Airbus aimed to tally 25 new orders in 2013 for its largest aircraft, the A380. But after one high-profile cancellation, Airbus now has three fewer orders than at the beginning of the year. Could this be the beginning of a trend?

The A380 has been selling slowly for some time, which Airbus has attributed to the sluggish world economy. While that is certainly a factor, Lufthansa's decision to reduce its firm orders to 14 from 17 raises more questions.

The airline's move is part of its long-term planning process, which aims for 3% annual growth. The carrier also placed orders for 25 Airbus A350-900s and 34 Boeing 777-9Xs. Lufthansa's senior vice president for corporate fleets, Nico Buchholz, says the original order for the A380 was placed more than 10 years ago and has just now been adapted. The airline concludes that it needs fewer aircraft in the very large segment than originally envisaged.

Lufthansa is still one of the largest operators in the segment, with orders for 14 A380s and 747-8s and a current in-service fleet of 23 747-400s, which will be replaced over time. In addition, Buchholz points out that there will always be routes such as Frankfurt-Johannesburg that are too big to be flown with smaller jets.

However, the major shift toward larger jets long predicted by Airbus has not happened yet. And the manufacturer is making the move tougher for airlines by offering highly efficient twin jets. Chief operating officer for customers, John Leahy, says airlines would have to install 550-560 seats in an A380 for the aircraft to match the unit costs of the A350-1000 that will enter the market in 2017. In other words, essentially all current operators are flying the aircraft in configurations that are much less attractive in terms of unit costs.

Leahy characterizes the Lufthansa decision as a “flavour du jour.” “Let's see what the market is like in one or two years,” he says. While Airbus is talking to several airlines about firming up positions for the A380 before year-end, it has not received a single firm order for the type this year, according to Leahy.

Doric Asset Finance signed up for 20 A380s at the Paris air show in June, and although that has not been turned into an actual order, Leahy says there is a chance the deal can be completed in 2013. He does not see Airbus competing for A380 placements with Doric, which is the only lessor with a commitment for the aircraft.

Aside from the Lufthansa reduction, several more of the 259 firm orders for the A380 are looking shaky. Leahy says “it is publicly known” that Virgin Atlantic's order for six A380s includes cancellation rights, and the airline has indicated many times that it is unlikely to take the aircraft. He also indicates that Hong Kong Airlines, with 10 A380s on order, might “convert” its commitment to “other products.” Kingfisher Airlines is still listed with five orders, although it stopped flying in 2012.
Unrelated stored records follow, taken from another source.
Computed values

- VSnS4 (Imma), (110) surface, 4.9 Å film: MACE-MPA-0 (machine-learned potential) surface energy γ 0.2 J/m^2
- InGa2As2Sb(0 1 0) surface (Cm), 10.5 Å thick: r2SCAN meta-GGA surface energy γ 0.6 J/m^2
- BaLaSi2(1 0 0) surface (Cmcm), 11.4 Å thick: HSE06 hybrid DFT (remark: doubtful: it includes the strain energy of another functional's geometry) surface energy γ 0.9 J/m^2
- Y2Zr2N3(0 0 1) surface (C2/m), 11.1 Å thick: PET-OMat-S (machine-learned potential) surface energy γ 1.3 J/m^2
- Ca2Ir2InSn3(0 1 0) surface (Cm), 8.7 Å thick: r2SCAN meta-GGA surface energy γ 1.2 J/m^2
- PdNi2Al3 (P4/mmm), (101) surface, 13.8 Å film: HISS (remark: doubtful: it includes the strain energy of another functional's geometry) surface energy γ 2.2 J/m^2
- GdCd2 (P6/mmm), (11-20) surface, 9.8 Å film: DFT (PBEsol) surface energy γ 1.1 J/m^2
- Li2O (lithium oxide) (P42/mnm), (0 0 1) facet, 10.7 Å thick: r2SCAN+D4 surface energy γ 1.4 J/m^2
- HfO2 (hafnium oxide) (Pmn21), (1 0 0) facet, 6.8 Å thick: r2SCAN meta-GGA surface energy γ 1.8 J/m^2
- Sc6RuGa2(10-10) surface (P-62m), 19.8 Å thick: HSE12 (remark: doubtful: it includes the strain energy of another functional's geometry) surface energy γ 1.4 J/m^2
- Ga2Al3PAs4 (R3m), (11-20) surface, 8.0 Å film: DFT-LDA (remark: doubtful: it includes the strain energy of another functional's geometry) surface energy γ 0.9 J/m^2
- B2 ScZn(1 1 0) surface, 7.0 Å thick: DFT (PBEsol) surface energy γ 1.5 J/m^2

And there are serious doubts that Air Austral will take its two A380s that were intended to fly between Paris and the French overseas departments in a very high-density configuration. Air France has delayed some of its A380 deliveries as it continues its restructuring program and cuts back on capital expenditures.

Airbus still has “a couple of slots” open for the A380 in 2015, but those can only be taken by airlines that already operate the type. The Lufthansa cancellation affects production slots beyond 2015, thus it does not worsen Airbus's short-term manufacturing problem. But if the aircraft maker does not find airlines to take those slots soon, it will have to cut back on production.